In the end, it comes down to metaphysics (as all things do). If one adheres to, say, a particularly crude version of the Aristotelian or Thomistic picture of animate life, and thinks that the vegetal, animal, and rational functions of the soul must be segregated into strictly impermeable compartments, then one cannot regard the hierarchy of the nutritive, sensitive, and intellectual capacities of a rational being as anything but a composite series of suppositions and superpositions; then the rational soul is simply “something other” than all other aspects of natural life, inhabiting the physical world like a Cartesian ghost or angelic metic (an unsettlingly gnostic picture). My own preference, however, is to preserve the hierarchy of “psychic” functions, but within a theological vision of the human like that of Maximus the Confessor, perhaps somewhat “updated” (taking into account, I mean, the hierarchy’s “horizontal” axis—its evolutionary history—as well).
For Maximus, the human being is the great “methorios” (that is, both boundary and medium) between the material and spiritual orders, the priest of creation and so the microcosm in whom created nature is summed up and joined to the spiritual realm. It is tempting—to me, at any rate—to imagine humanity standing at the apex of the material world’s “great chain of being” not as a kind of cosmic viceroy presiding over an alien colony, but as the true mediator of rational light to the physical realm, including the minds and wills of beasts.

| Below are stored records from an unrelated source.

Simulation summary

Task: estimate the DD-r2SCANH with spin-orbit coupling result for K₂CuSb in Cmcm.
Answer: smallest vertical gap relative to the band gap E_g, both from DD-r2SCANH 0.19 eV

Q: What does r2SCAN give for KZn4SnAs2 in R-3m?
A: The ΔH_f is -0.26 eV per atom.

Task: estimate the PBEsol result for CsLaO₂ in P6₃/mmc.
Answer: theoretical E_gap 2.86 eV

Q: What does r2SCAN+rVV10 give for CsAgZnTe₂ in I4̄m2?
A: The mass density is 5.97 g/cm³ and the cohesive energy of the solid is 2.80 eV per atom.

Task: estimate the HSE06 result for CsZnPSe₄ in I222.
Answer: theoretical E_gap 2.77 eV

Q: What does r2SCAN give for BaCuZnH in P4/nmm?
A: The mass density is 5.11 g/cm³, the cohesive energy of the solid is 2.69 eV per atom and the total DOS at the Fermi energy is 0.34 per eV per atom.

Task: estimate the r2SCAN+D4 result for AlI₂Cl in Cmc2₁.
Answer: ΔH_f -1.05 eV per atom

Task: estimate the r2SCAN+rVV10 result for ZnBN in P6̄m2.
Answer: ΔH_f -0.83 eV per atom

Task: estimate the r2SCAN result for Bi₂Te in P3̄m1.
Answer: photon-energy span of the hyperbolic band 0.00 eV, C* 5, L* 85, colour coordinate a* -2, CIELAB b* -5 and solar absorption efficiency of a flat surface 39 %

Q: What does PBEsol give for Ti₄NbTc in C2/m?
A: The net spin moment is 0.00 μB per atom.

Q: What does r2SCAN give for LaLuSc₄Ru₂ in Cm?
A: The mass density is 6.32 g/cm³, the cohesive energy of the solid is 4.92 eV per atom and the total DOS at the Fermi energy is 0.82 per eV per atom.

Q: What does r2SCAN give for Mn₂SeS in Pmmn?
A: The max. atomic moment is 4.25 μB, the magnetization is 0.00 T and the magnetic energy difference ΔE = E_other − E_FM (lowest-energy other order) is -199 meV per magnetic atom.

Task: estimate the PBEsol result for YSn₃Sb₄ in Pm3̄m.
Answer: average volume per atom 28.9 Å³ per atom

Q: What does r2SCAN, of the electrons alone, at long wavelengths give for sodium tetrachloroberyllate (Na₂BeCl₄) in Pna2₁?
A: The index of refraction (n) is 1.545 and the birefringence Δn is 0.011.

Task: estimate the r2SCAN result for zinc carbide (ZnC₂) in P3̄m1 (wavelength: 633, thickness: 10).
Answer: C* 20, solar absorption efficiency of a flat surface 52 %, visible light transmittance of a film 10 nm thick 57 %, photon-energy span of the hyperbolic band 1.35 eV and reflectance difference between polarizations at 633 nm 14 points

Q: What does HSE06 give for Na₂HgSiTe₄ in I4̄2m?
A: The average volume per atom is 35.6 Å³ per atom.

Task: estimate the r2SCAN result for PaTaTc₂ in Fm3̄m.
Answer: average volume per atom 17.9 Å³ per atom

Q: What does r2SCAN+rVV10 give for MgIn₂Te₃I₂ in P3m1?
A: The DOS effective mass of electrons m_de is 1.41 mₑ, the m*_e along the lightest axis is 0.40 mₑ, the electron effective mass in the heaviest direction is 2.48 mₑ, the vertical energy gap from the conduction band edge to the next band up is 0.45 eV, the valence-band DOS effective mass is 4.06 mₑ and the hole effective mass in the lightest direction is 0.41 mₑ.

Q: What does vdW-DF-cx give for K4OBr2 in C2/m?
A: The net spin moment is 0.00 μB per atom.

Q: What does r2SCAN give for HoIn3 in Pm-3m?
A: The average volume per atom is 24.2 Å³ per atom.
Measurements on it find a volume of 23.86 Å³/atom (diffraction).

Task: estimate the r2SCAN result for LiZrTe₂ in P3̄m1.
Answer: average volume per atom 25.2 Å³ per atom

Task: estimate the r2SCAN result for Li₇CaGe₂ in R3̄m.
Answer: ΔH_f -0.31 eV per atom

Task: estimate the r2SCAN result for La₂In in P6₃/mmc.
Answer: average volume per atom 33.1 Å³ per atom

Task: estimate the r2SCAN result for elpasolite-type (NH₄)₂NaAlF₆.
Answer: mass density 2.27 g/cm³, ΔE vs. competing phases -4 meV atom⁻¹ and cohesive energy of the solid 3.97 eV per atom

Q: What does r2SCAN, from the optical spectrum give for BaPd₃Te₂ in P321?
A: The Drude plasma frequency is 2.82 eV.

Q: What does an independent-particle absorption spectrum (r2SCAN, shifted to HSE06's gap) give for AcAlO₃ in Pm3̄m?
A: The absorption onset (α = 1 μm⁻¹) is 7.09 eV, the ion-clamped dielectric constant within the independent-particle approximation (IPA) is 3.92, the static birefringence Δn (IPA) is 0.000, the long-wavelength refractive index (IPA) is 1.98, the Δn at 589 nm (for hν < direct E_g) is 0.000 and the refractive index at 589 nm (for photon energies below the direct gap) is 2.00.

Task: estimate the r2SCAN+rVV10 result for PdP4S5 in P42/mnm (remark: without LO-TO splitting).
Answer: maximum zone-center phonon frequency (no LO-TO splitting) 500 1/cm

Task: estimate the PBEsol result for YRhH₄ in Cmcm.
Answer: net spin moment 0.00 μB per atom

Q: What does HSE06 give for barium tellurite (BaTeO₃) in R3m?
A: The net spin moment is 0.00 μB per atom.

Task: estimate the PBEsol result for YSbSe in I4/mmm.
Answer: net spin moment 0.00 μB per atom

Q: What does r2SCAN, averaged at 300 K give for Cd₂ZnTeO₆ in P2₁/c?
A: The average effective mass of holes is 3.94 mₑ.

Task: estimate the Boltzmann equation in PET-MAD, on a structure that the potential relaxed and DFT didn't result for BaGa₂Se₄ in Cccm (temperature: 300).
Answer: isotropic average of the lattice thermal conductivity κ_l at 300 K from MLP-based BTE calculations 2.21 W/mK, largest principal value of the lattice thermal conductivity tensor at 300 K (machine learning interatomic potential, phonon BTE) 3.70 W/mK, κ_L along the lowest-κ direction at 300 K (MLIP, BTE) 1.39 W/mK, ratio of largest to smallest principal lattice thermal conductivity at 300 K from the phonon Boltzmann equation with a machine-learnt potential 2.67, isotropic average of κ_l at 300 K in the absence of isotopic disorder (MLFF-based Boltzmann transport calculation) 2.25 W/mK and MLIP-BTE average phonon linewidth normalized by frequency at 300 K 1.7 %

It should not startle us, then, to discover that there are different degrees within the continuum of eminence comprised by human nature: greater or lesser approximations to human reason, fuller or feebler adumbrations.
I am aware of the objections that the suggestion might provoke from those who, on philosophical or ethically prudential grounds, believe that human uniqueness can be affirmed only by insisting on an impenetrable partition between rational and animal soul, erected precisely where the human body ends and all other bodies begin. But I am too intransigent in my sentimentality, perhaps, to argue the point at length. I would rather defer the question to the end of days, when creation will be restored in the Kingdom, shadows in mirrors will yield to the light of clear knowledge, and (so I am reliably informed) the lion will lie down with the lamb.